U.S. offensive in Iraq to escalate
(front page)
 
BY ARGIRIS MALAPANIS  
June 30—In a speech to the Naval War College in Newport, Rhode Island, two days ago, U.S. president George Bush described in some detail the current offensive by U.S. troops in Iraq, which is expected to escalate. He defended the shift in the U.S. military’s tactics, dubbed “the surge,” which he outlined January 10.

Bush also made it clear “Iraq is just a theater” in a multi-front “war on terrorism” that Washington is leading.

The day before Bush’s speech, Frederick Kagan, a military analyst with the American Enterprise Institute (AEI), a conservative think tank, testified on the war in Iraq before the House Committee on Foreign Affairs. Working with Jack Keane, a retired U.S. Army general, Kagan had authored an AEI study on which Bush’s new plan was largely based.

In his June 27 testimony, Kagan outlined the operational plan of the occupation forces in Iraq. “It is now beyond question that the Bush Administration pursued a flawed approach to the war in Iraq from 2003 to 2007,” he said. That included keeping the number of U.S. troops in Iraq as small as possible, pushing Iraqi government forces into the lead prematurely, and pressing Baghdad to take political steps to stabilize the country before violence could be brought under control, Kagan said.

The “president changed his strategy profoundly in January 2007,” Kagan said. The first phase of the new approach consisted of sending another 30,000 troops to Iraq—the biggest escalation of the war since the 2003 U.S.-led invasion—bringing the total number of U.S. forces in the country to about 155,000. That deployment was completed in early June, Kagan noted.

That was soon after the majority-Democratic Congress approved $100 billion to fund Washington’s wars in Iraq and Afghanistan, which Bush signed into law. Since January, no influential voice in the ruling class has presented any serious alternative to the White House plan.

The additional troops were deployed in Baghdad, in the areas around Baghdad, including Baquba in Diyala province, and in Anbar province.

In his speech, Bush said the U.S. military hopes to replicate in and around Baghdad the successes it has had against al-Qaeda forces in Anbar. “A group of tribal sheikhs launched a movement called The Awakening and began cooperating with American and Iraqi forces,” Bush said. That came in response to al-Qaeda killings of Sunnis that it accused of being collaborators and its shakedowns of merchants and other wealthy Sunnis to raise funds.

Such cooperation from Sunni forces against al-Qaeda has begun to “spread from Anbar into Babil, Salah ad-Din, and even Diyala provinces,” Kagan said.

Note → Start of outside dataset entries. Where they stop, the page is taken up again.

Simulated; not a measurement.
{"formula": "La2NiPtO6", "space_group": "C2/m", "property": "dielectric response", "method": {"name": "r²SCAN+U (U = 2.4 eV on Ni) finite displacements for the vibrations and the Born charges, by forces and Berry phases, and HSE06 perturbation theory for the electronic permittivity, at 0 K, in its magnetic order", "program": "dft", "known_error": "In our tests of this method on magnetic insulators in which HSE06 gave a value, most of them with a U, the electronic permittivity was typically 5% from the measured one (12 crystals, whose mean errors reached 10%), and the static one typically 7% (15, many measured at room temperature, whose mean errors reached 21%)."}, "notes": ["Perturbation theory here doesn't take r²SCAN with spin, so the electronic permittivity is HSE06's, on the same structure.", "The indices and the reflectance, at normal incidence, hold well below the gap and above the vibrations, and the polarisability is by Clausius and Mossotti's relation. A single permittivity is a mean over directions, and the single index and the reflectance follow from the mean electronic permittivity. The principal indices are listed lowest first, and the birefringence is their spread.", "Tensors have x along a and y in the plane of a and b, and a Born tensor is that of the atom at its site's listed position, with a row for each direction of the field. An element's sites are numbered in the structure's order.", "The listed frequencies are harmonic, at Γ and transverse, with each degenerate set given once. Stability away from Γ wasn't calculated.", "The values leave out spin–orbit coupling.", "The remaining notes are on the crystal's structure and ground state.", "In our tests on oxides of divalent Mn or Ni, the gap in r²SCAN with a U was mostly too narrow, by up to 1.8 eV.", "r²SCAN+U can choose the wrong magnetic order, or give one to a crystal that really has none."], "values": {"static_permittivity": 19.6, "electronic_permittivity": 5.38, "ionic_permittivity": 14.3, "refractive_index": 2.32, "principal_refractive_indices": [2.297, 2.298, 2.361], "birefringence": 0.064, "reflectance_below_the_gap": 0.158, "electronic_polarisability_Å3_per_formula_unit": 17.6, "static_permittivity_tensor": [[15.9, 0, -0.5], [0, 26.2, 0], [-0.5, 0, 16.8]], "electronic_permittivity_tensor": [[5.31, 0, -0.09], [0, 5.28, 0], [-0.09, 0, 5.55]], "born_charges_e": [{"site": "La", "mean": 4.34, "tensor": [[4.22, 0, -0.61], [0, 4.29, 0], [-0.13, 0, 4.52]]}, {"site": "Ni", "mean": 2.52, "tensor": [[2.57, 0, 0.3], [0, 2.53, 0], [-0.52, 0, 2.45]]}, {"site": "Pt", "mean": 2.6, "tensor": [[2.48, 0, -0.22], [0, 2.4, 0], [0.25, 0, 2.91]]}, {"site": "O1", "mean": -2.31, "tensor": [[-3.12, 0, -0.06], [0, -1.69, 0], [-0.28, 0, -2.14]]}, {"site": "O2", "mean": -2.29, "tensor": [[-1.82, -0.1, 0.32], [-0.03, -2.53, 0.57], [0.27, 0.49, -2.53]]}], "infrared_active_frequencies_cm-1": [109, 140, 153, 220, 228, 240, 248, 279, 344, 359, 379, 445, 547, 576, 599], "permittivity_that_each_adds": [5.05, 1.82, 1.86, 0.19, 0.37, 0.14, 0.35, 1.06, 0.09, 0.96, 0.79, 0.29, 0.48, 0.46, 0.35], "other_optical_frequencies_cm-1": [102, 112, 137, 161, 188, 321, 332, 338, 404, 593, 611, 661], "highest_polar_longitudinal_frequency_cm-1": 688}, "structure": {"cell": {"a": 9.738, "b": 5.524, "c": 5.674, "beta": 125.54}, "sites": [["La", "4i", 0.2502, 0, 0.7606], ["Ni", "2a", 0, 0, 0], ["Pt", "2d", 0, 0.5, 0.5], ["O", "4i", 0.2525, 0, 0.3444], ["O", "8j", 0.0545, 0.2513, 0.803]], "relaxed_in": "r²SCAN+U (U = 2.4 eV on Ni)", "starting_structure": "a calculated one from the Open Quantum Materials Database"}, "ground_state": {"method": "r²SCAN+U", "program": "dft", "energy_above_hull_meV_per_atom": 12, "magnetic_order": "antiferromagnetic"}, "notes_on_the_results": {"notes": ["Of the 14.3 that the ions add to the mean permittivity, 5.05 comes from the vibration at 109 cm⁻¹ (kinetic energy 50% La, 26% Pt and 22% O), 1.86 from that at 153 cm⁻¹ (53% La and 35% Pt) and 1.82 from that at 140 cm⁻¹ (53% La and 33% Pt). The polar vibrations' mean frequency, weighted by what each adds and taken over inverse squares, is 148 cm⁻¹.", "The lowest optical vibration's kinetic energy is 64% La and 36% O, and the highest one's 100% O.", "The structure's symmetry forbids piezoelectricity.", "For comparison, the crystal was relaxed again and calculated wholly in PBEsol, with a U of 6.2 eV on Ni. Its volume there is 1.5% smaller. Its gap on the k-mesh is then 1.84 eV. That gives a mean electronic permittivity of 6.43 and a static one of 21.3, with the lowest vibration at 96 cm⁻¹. That relaxation, and any run in PBEsol with phonons or Berry phases, count in this record's times, but not in its values.", "The remaining notes are on the crystal's structure and ground state.", "The crystal lies 12 meV per atom above another structure of this formula, one built by analogy with a form of Pr₂NiPtO₆, in space group P2_1/c."]}, "run_times": {"this_property": ["r²SCAN+U finite-difference Γ-point phonons with their ground state (20 atoms, 64 k-points, spin-polarised): 9.8 min on 16 vCPUs (Intel Xeon).", "r²SCAN+U single point with Berry-phase polarisation, 19 runs (20 atoms, 108 k-points, spin-polarised): 28 to 95 s each on 16 vCPUs (Intel Xeon), summing to 19 min.", "HSE06 single point (20 atoms, 24 k-points, spin-polarised): 88 s on 16 vCPUs (Intel Xeon).", "HSE06 DFPT permittivity and Born charges with their ground state (20 atoms, 24 k-points, further k-points of its own for the field's response, spin-polarised): 9.8 min on 32 vCPUs (Intel Xeon).", "PBEsol+U single point (20 atoms, 32 k-points, spin-polarised): 27 s on 4 vCPUs (Intel Xeon).", "PBEsol+U single point (20 atoms, 192 k-points, spin-polarised): 17 s on 16 vCPUs (Intel Xeon).", "PBEsol+U relaxation (20 atoms, 32 k-points, spin-polarised, 5 steps): 12 s on 16 vCPUs (Intel Xeon).", "PBEsol+U single point with band energies, 3 runs (20 atoms, 192 k-points, spin-polarised): from 24 s (bands at 98 k-points) to 57 s (bands at 15 k-points) on 16 vCPUs (Intel Xeon), summing to 2.0 min.", "PBEsol+U DFPT Γ-point phonons, permittivity and Born charges with their ground state (20 atoms, 64 k-points, further k-points of its own for the field's response, spin-polarised): 3.3 min on 16 vCPUs (Intel Xeon).", "Together these used 15 vCPU-hours."]}}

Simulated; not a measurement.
{"formula": "Si5O(PO4)6", "space_group": "R-3", "property": "vacancy", "of": {"defect": "P vacancy", "charge": 0}, "method": {"name": "r²SCAN supercell, relaxed in a fixed cell", "program": "dft", "known_error": "In 25 pure metals the vacancy's energy was 0.3 eV from the measured one on average and up to 1.1 eV off, and five vacancies other than O's in compounds with a gap were 0.2 to 1.1 eV too low; no alloy or metallic compound was checked, and of magnetic compounds only two oxides, whose O vacancies were 0.3 and 0.9 eV too high."}, "notes": ["It is in a supercell of 108 atoms that repeats every 9.3 Å.", "In the compound the chemical potential of P is at most its element's, and wherever it is lower, the vacancy costs less by as much.", "Only the neutral defect was calculated, though in a crystal with a gap a charged one may cost less.", "The remaining notes are on the crystal's structure and ground state.", "The gap in r²SCAN is typically 20 to 30% too narrow, by our tests."], "values": {"formation_energy_with_its_atom_put_in_its_element_eV": 13.19, "the_same_with_no_atom_moved_eV": 16.19, "element_as": "black P (space group Cmce; measured enthalpies usually start from red P or else from white P, which lies higher)", "change_of_net_moment_muB": 1.0}, "structure": {"cell": {"a": 7.868, "c": 24.196}, "sites": [["Si", "3a", 0, 0, 0], ["Si", "6c", 0, 0, 0.1799], ["Si", "6c", 0, 0, 0.4342], ["P", "18f", 0.0191, 0.2856, 0.9075], ["O", "3b", 0, 0, 0.5], ["O", "18f", 0.0206, 0.8188, 0.4101], ["O", "18f", 0.0647, 0.2092, 0.9593], ["O", "18f", 0.0804, 0.8742, 0.7783], ["O", "18f", 0.0828, 0.87, 0.1374]], "relaxed_in": "r²SCAN", "starting_structure": "a calculated one from the Materials Project"}, "ground_state": {"method": "r²SCAN", "program": "dft", "energy_above_hull_meV_per_atom": 0, "magnetic_order": "none"}, "notes_on_the_results": {"notes": ["Relaxing moves the nearest atoms: 4 O by between 1.22 Å inwards and 0.37 Å outwards. That counts only the distance from the site, and the whole move is up to 1.63 Å. The distances that shorten by 0.4 Å or more, to under 3.6 Å, are 1 O–O from 2.43 to 1.36 Å, 1 O–O from 2.55 to 1.44 Å, 1 O–Si from 3.67 to 2.81 Å, 1 O–Si from 4.15 to 2.97 Å, 1 O–Si from 3.99 to 3.15 Å, 1 O–O from 4.66 to 3.08 Å and 4 more, which may include new bonds.", "The crystal's gap in r²SCAN is 6.69 eV, and the vacancy leaves 2.0 electrons in it, about 0.8 eV above the valence band, and 2.0 electrons in it, about 1.3 eV above the valence band, and 1.0 empty states in it, about 2.8 eV above the valence band, and 2.0 empty states in it, about 5.9 eV above the valence band. Further filled levels lie up to about 0.3 eV above the valence band.", "A learned potential (PET-OMat) gave DFT its first guess. It also pushed the atoms around this vacancy to look for other minima, and the lowest that it reached in that way led DFT to a higher form. Ten further starting structures for DFT had a new bond or two between the vacancy's anions, or one anion moved into the empty site. One of the first kind gave the lowest form. Also relaxed: the same site from a pushed guess, 0.04 eV higher (its largest move is O's 1.52 Å, its shortest new contact is O–O at 1.37 Å and its highest filled level lies about 1.5 eV above the valence band); the same site from a starting structure with an anion in the empty site, 0.40 eV higher (its largest move is O's 1.80 Å, its shortest new contact is O–O at 1.37 Å and its highest filled level lies about 1.7 eV above the valence band); the same site from a starting structure with bonded anions, 0.44 eV higher (its largest move is O's 1.46 Å, its shortest new contact is O–O at 1.33 Å and its highest filled level lies about 1.7 eV above the valence band); the same site from the undistorted crystal, 0.58 eV higher; the same site from a starting structure with bonded anions, 0.76 eV higher; the same site from a starting structure with bonded anions, 0.88 eV higher; the same site from a starting structure with bonded anions, 1.19 eV higher; the same site from a starting structure with bonded anions, 1.44 eV higher; the same site from a starting structure with an anion in the empty site, 2.67 eV higher."]}, "run_times": {"this_property": ["The learned potential PET-OMat, relaxations of a supercell with a vacancy (107 atoms, 1 defect position): 2.8 min on 16 vCPUs (Intel Xeon).", "r²SCAN relaxation in a fixed cell, 25 runs (6 k-points): from 30 s (107 atoms, 7 steps) to 2.9 min (107 atoms, spin-polarised, 13 steps) on 16 vCPUs, summing to 40 min.", "r²SCAN single point, 27 runs (107 atoms, spin-polarised): from 28 s (6 k-points) to 2.4 min (12 k-points) on 16 vCPUs, summing to 26 min.", "r²SCAN single point, 2 runs (36 atoms): 40 s (18 k-points) and 50 s (36 k-points) on 4 vCPUs (Intel Xeon).", "Together these used 18 vCPU-hours.", "Its runs, timed or not, include those on the perfect crystal, but not any shared ones behind its element's energy."]}}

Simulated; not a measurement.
{"formula": "Sr2CoO4", "space_group": "I4/mmm", "property": "magnetic ground state among collinear orders", "method": {"name": "r²SCAN+U (U = 2.3 eV on Co)", "program": "dft", "known_error": "On oxides and halides with a U in our tests, it told rightly whether a magnet has a net moment or is an antiferromagnet in 158 of 184, missed measured ordered moments by 0.3 μB on average, and gave an order to 10 of 11 that really have none."}, "notes": ["The moments are spins alone, and a site's is that within a sphere whose radius is about 0.4 of its atom's shortest bond.", "A label such as O2 counts that element's sites, in the structure's order.", "The polarisation is averaged over about 0.1 eV.", "A real form can lie above another if it is made at high pressure or temperature. DFT can also misrank two forms, as r²SCAN puts rutile above anatase, and hcp Co above bcc."], "caution": "Some of these results are doubtful; see the notes after them.", "values": {"magnetic_order": "ferromagnetic", "kind_of_order_is_decided_in_this_method": false, "net_moment_μB_per_formula_unit": 3.0, "magnetisation_T": 0.38, "site_moments_μB": {"Co": 2.51, "O2": 0.11}, "spin_polarisation_at_fermi_level_percent": 100, "whole_band_gap_of_the_insulating_spin_eV": 1.25, "list_of_orders": [{"order": "parallel spins", "energy_meV_per_magnetic_atom": 0}, {"order": "spins opposed in none of the Co–Co pairs at 3.88 Å and all at 6.69 Å", "energy_meV_per_magnetic_atom": 3.8}, {"order": "spins opposed in 1/4 of the Co–Co pairs at 3.88 Å and 1/4 at 6.69 Å", "energy_meV_per_magnetic_atom": 6.7}, {"order": "spins opposed in half of the Co–Co pairs at 3.88 Å and half at 6.69 Å", "energy_meV_per_magnetic_atom": 100}, {"order": "spins opposed in all of the Co–Co pairs at 3.88 Å and half at 6.69 Å", "energy_meV_per_magnetic_atom": 205}]}, "structure": {"cell": {"a": 3.884, "c": 12.195}, "sites": [["Sr", "4e", 0, 0, 0.3605], ["Co", "2a", 0, 0, 0], ["O", "4c", 0, 0.5, 0], ["O", "4e", 0, 0, 0.1549]], "relaxed_in": "r²SCAN+U (U = 2.3 eV on Co)", "starting_structure": "a calculated one from the Materials Project"}, "measured": ["The measured magnetic order is ferromagnetic, on films and polycrystals (quoted by Li et al., Scientific Reports, 2016).", "A real order can be non-collinear, or repeat over a longer distance than any of the few arrangements that are calculated."], "ground_state": {"method": "r²SCAN+U", "program": "dft", "energy_above_hull_meV_per_atom": 11}, "notes_on_the_results": {"notes": ["By their coarse meshes of k-points, the list's energies can be several meV off.", "One compound that might be among its lowest competing phases, Sr₅Co₄O₁₂ (from the Materials Project, space group P-3c1, with 126 atoms in its primitive cell), went uncalculated, so the energy above the hull may be too low.", "Another structure of this formula, one from the Materials Project in space group C2/m, lies 11 meV per atom below the crystal.", "The magnetic order is undecided, since the lowest states are too close to rank with confidence. One of them has opposed spins and no net moment, and the values are for another. The pairs that O bridges at over 140° are Co–O–Co at 3.88 Å (180°).", "This is the lowest state found from six collinear starts. The list's distances and energies, per Co, are from rougher runs with fewer k-points, on the structure relaxed from parallel spins. With the full k-points, and relaxed only where that promised a gain, the best other state lies 1.8 meV per Co higher. The list leaves out the state without moments, which lies at +745.", "The Co ions lie on a symmetry axis and, by a rough count from the net moment, may have their d level partly filled, and no run started from a Jahn–Teller distortion that alternates from ion to ion. So r²SCAN+U could have missed a gap that needs such a distortion, or an order of the orbitals or charges.", "The electrons with a U may settle in several states, and this is the lowest that a search found in this cell.", "It is a half-metal, with its gap in the minority spin.", "The crystal comes out as a metal with its U, which suits insulators: a U favours moments, and an order of charges or orbitals that would open a gap can be missed."]}}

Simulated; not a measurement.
{"formula": "La3AlTiSe7", "space_group": "P6_3", "property": "effective masses", "method": {"name": "r²SCAN+rVV10 without spin–orbit coupling or phonons, as the bare bands' conductivity masses, averaged over each edge's carriers at 300 K", "program": "The DFT code and BoltzTraP2 26.3.1", "known_error": "We have no test on magnets, whose masses depend strongly on the functional."}, "notes": ["A carrier's mass is the harmonic mean over directions.", "The distance to the next band is the least at one k-point, among the states within 0.1 eV of the edge.", "The masses are averaged over magnetic domains.", "A density-of-states mass is that of one band with both spins which would hold as many carriers.", "The moments are held in their order, which a real crystal may have lost at 300 K. Another order, even of nearly the same energy, can halve or double a heavy mass.", "Coordinates of k are in the reciprocal axes of the conventional cell.", "The remaining notes are on the crystal's structure and ground state.", "r²SCAN+rVV10 can choose the wrong magnetic order, or give one to a crystal that really has none."], "caution": "Some of these results are doubtful; see the notes after them.", "structure": {"cell": {"a": 10.405, "c": 6.571}, "sites": [["La", "6c", 0.1603, 0.3776, 0], ["Al", "2b", "1/3", "2/3", 0.419], ["Ti", "2a", 0, 0, 0.3238], ["Se", "2b", "1/3", "2/3", 0.7788], ["Se", "6c", 0.0897, 0.5639, 0.2805], ["Se", "6c", 0.1016, 0.2351, 0.5757]], "relaxed_in": "r²SCAN+rVV10", "starting_structure": "a guess, made by putting other elements into another crystal's structure, and relaxing or resizing it with learned potentials"}, "values": {"electron_mass_mₑ": 2.1, "electron_masses_by_direction_mₑ": {"in the ab plane": 25, "along c": 0.75}, "electron_density_of_states_mass_mₑ": 4.0, "effective_density_of_conduction_states_at_300_K_per_cm3": 2e+20, "conduction_bottom_at": "near k = (0, 0, 0.31)", "distance_to_the_next_conduction_band_of_its_spin_eV": 0.46, "distance_to_the_conduction_bottom_of_the_other_spin_eV": 0.36, "hole_mass_mₑ": 1.9, "hole_masses_by_direction_mₑ": {"in the ab plane": 19, "along c": 0.67}, "hole_density_of_states_mass_mₑ": 4.1, "effective_density_of_valence_states_at_300_K_per_cm3": 2e+20, "valence_top_at": "near k = (0.48, 0.03, 0.39)", "distance_to_the_next_valence_band_of_its_spin_eV": 0.0, "distance_to_the_valence_top_of_the_other_spin_eV": 1.36}, "ground_state": {"method": "r²SCAN+rVV10", "program": "dft", "energy_above_hull_meV_per_atom": 0, "magnetic_order": "ferromagnetic", "kind_of_order_is_decided_in_this_method": false}, "notes_on_the_results": {"notes": ["HSE06 puts the conduction bottom at M, so the electrons' masses may differ from these.", "The gap of these bands, 0.27 eV, is well under HSE06's, 1.31, but HSE06 can overstate the gaps of such compounds, so either may be the nearer.", "The real crystal may be a metal, without these band edges.", "The remaining notes are on the crystal's structure and ground state.", "The crystal's relaxation began in space group P3 with 24 atoms in the primitive cell, and ended within 0.03 Å of the higher symmetry of space group P6_3.", "The magnetic order is undecided, since the lowest states are too close to rank with confidence.", "A distortion to a lower symmetry strains the crystal by up to 0.5% and shifts atoms by up to 0.05 Å, which is averaged out in the structure that is given.", "Calculated moments can open a gap as narrow as this crystal's in one that is really a metal, as r²SCAN's do in TaSe₂, though a real gap may also be wider."]}, "run_times": {"this_property": ["r²SCAN+rVV10 single point with band energies, 7 runs (24 atoms, 72 k-points, spin-polarised): from 56 s (bands at 2 k-points) to 7.3 min (bands at 268 k-points) on 16 vCPUs (AMD EPYC), summing to 34 min.", "BoltzTraP2, band interpolation and Boltzmann transport (24 atoms, 7 bands, 751 irreducible k-points): 16 s on 4 vCPUs (AMD EPYC).", "Together these used 9.2 vCPU-hours."]}}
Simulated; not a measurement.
{"formula": "CuFeCl5", "space_group": "P-1", "property": "refractive index and optical absorption", "method": {"name": "r²SCAN+U+rVV10 by independent particles, moved to HSE06's gap, without excitons, local fields, phonons or spin–orbit coupling", "program": "dft", "known_error": "We have no test on magnets, and in our tests on 54 other crystals with direct gaps over 1.2 eV, it missed the refractive index measured below the gap by 3% on average."}, "notes": ["The onsets share the error of HSE06's gap. In our tests on 44 magnetic insulators of 3d metals, HSE06 missed the measured gap, mostly an edge of absorption, by 0.7 eV on average, and was usually too wide.", "The remaining notes are on the crystal's structure and ground state.", "r²SCAN binds monovalent Cu in halides too weakly against divalent Cu and the metal, by 0.3 to 0.5 eV for each Cu atom in our tests against measurement. So it makes the real CuCl, CuBr and CuI unstable, and halides with less Cu too stable.", "r²SCAN+U+rVV10 can choose the wrong magnetic order, or give one to a crystal that really has none."], "caution": "Some of these results are doubtful; see the notes after them.", "structure": {"cell": {"a": 6.633, "b": 6.774, "c": 8.657, "alpha": 108.95, "beta": 108.65, "gamma": 97.03}, "sites": [["Cu", "1a", 0, 0, 0], ["Cu", "1b", 0, 0, 0.5], ["Fe", "2i", 0.3992, 0.6035, 0.2469], ["Cl", "2i", 0.0097, 0.1228, 0.2849], ["Cl", "2i", 0.2294, 0.7207, 0.0469], ["Cl", "2i", 0.2382, 0.3174, 0.7004], ["Cl", "2i", 0.3303, 0.7316, 0.4835], ["Cl", "2i", 0.3353, 0.2451, 0.1038]], "relaxed_in": "r²SCAN+U+rVV10 (U = 2.5 eV on Fe)", "starting_structure": "a calculated one from the Alexandria database"}, "values": {"refractive_index_at_long_wavelengths": 2.03, "electronic_permittivity": 4.13, "refractive_index_at_589_nm": 2.21, "refractive_index_at_589_nm_by_polarisation": {"at 32° from a": 1.97, "at 44° from b": 2.15, "at 7° from c": 2.48}, "birefringence_at_long_wavelengths": 0.313, "birefringence_at_589_nm": 0.513, "abbe_number": null, "onset_of_direct_absorption_at_1_per_μm_eV": 2.56, "onset_above_band_gap_eV": 0.05, "onset_of_direct_absorption_at_10_per_μm_eV": 2.73, "direct_absorption_at_589_nm_per_μm": 0, "efficiency_of_an_ideal_solar_cell_0.5_μm_thick_by_direct_absorption_percent": 11.1}, "ground_state": {"method": "r²SCAN+U+rVV10", "program": "dft", "energy_above_hull_meV_per_atom": 95, "magnetic_order": "antiferromagnetic"}, "notes_on_the_results": {"notes": ["Every transition is moved up by 1.64 eV, which makes the least direct gap 2.55 eV, as in HSE06. The band gap in HSE06 is 2.50 eV, and without phonons nothing is absorbed between the two.", "The transition across r²SCAN+U+rVV10's least direct gap is weak: its Kane energy 2|p|²/m is 0.04 eV, as a mean over polarisations. No transition at that point up to 3.0 eV higher has a mean Kane energy of 1 eV.", "Some polarisation reaches 1 per μm at 2.55 eV, and at 2.65 eV all of them do, a spread of 0.10 eV. The first polarisation lies at 54° from c and the last at 27° from b, 84° apart.", "Up to 10 eV, the mean ε₂, smoothed by 0.1 eV, has peaks of 3.1 at 2.9 eV, 4.4 at 3.9 eV, 3.7 at 4.8 eV and 1.2 at 7.6 eV.", "The mean index rises by 0.3398 from 656 to 486 nm, for an Abbe number of 3.6, which doesn't count, since the crystal absorbs at or near those wavelengths.", "Sunlight (AM1.5G) offers 6.2 mA/cm² above the band gap of 2.50 eV, of which a film 500 nm thick on a mirror, with no reflection at its front, absorbs 5.5. With only the radiative loss of a perfect absorber with that gap, a film's efficiency would be 11.1%. That is as uncertain as the absorption near the edge.", "The shift exceeds the gap that it corrects, so the strength of the absorption near the edge is uncertain. Where that absorption is strong, the index is uncertain too, even at long wavelengths. In a magnet one shift for all transitions is crude, and those within an ion's own shell, which colour many such crystals, are missing.", "The remaining notes are on the crystal's structure and ground state.", "The crystal's relaxation began in space group C2/c with 14 atoms in the primitive cell, and didn't keep that symmetry.", "The crystal has moments on Cu, which has no U, and in our tests on such compounds the gap in r²SCAN+U+rVV10 was typically a third of HSE06's."]}, "run_times": {"this_property": ["HSE06 single point with band energies (28 atoms, 18 k-points, bands at 8 k-points, spin-polarised): 2.8 min on 32 vCPUs (Intel Xeon).", "r²SCAN+U+rVV10 single point with independent-particle optics (28 atoms, 72 k-points, 284 bands, k·p interpolation between the k-points, spin-polarised): 4.6 min on 16 vCPUs (Intel Xeon).", "r²SCAN+U+rVV10 single point with independent-particle optics (28 atoms, 72 k-points, 1 k-point for the optics, 61 empty bands, spin-polarised): 3.4 min on 16 vCPUs (Intel Xeon).", "Together these used 3.6 vCPU-hours."]}}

“Now we’ve launched a wider offensive, called Operation Phantom Thunder, which is taking the fight to the enemy in the capital as well as its surrounding regions,” Bush said.

This second phase of the military escalation began June 15, Kagan told the House Foreign Affairs Committee. It focused initially on an offensive by 10,000 troops in Baquba, the capital of Diyala province, some 30 miles northeast of Baghdad, where al-Qaeda shifted its center of operations after the rout it suffered in Anbar, according to David Petraeus, the top U.S. general in Iraq. The purpose of Phantom Thunder, Kagan said, “is to disrupt terrorist and militia networks and bases outside of Baghdad that have been feeding the violence within the city.”

The violence Kagan referred to is fueled to a large degree by wealthy Sunnis and Shiites vying for control of Iraq’s oil and other resources.

“But even this [Phantom Thunder] operation—the largest coordinated combat operation the U.S. has undertaken since the invasion in 2003,” Kagan said, “is not the decisive stage of the current strategy. It is an operation designed to set the preconditions for a successful clear-and-hold operation that will probably begin in late July or early August within Baghdad itself. That is the operation that is designed to bring security to Iraq’s capital in a lasting way.”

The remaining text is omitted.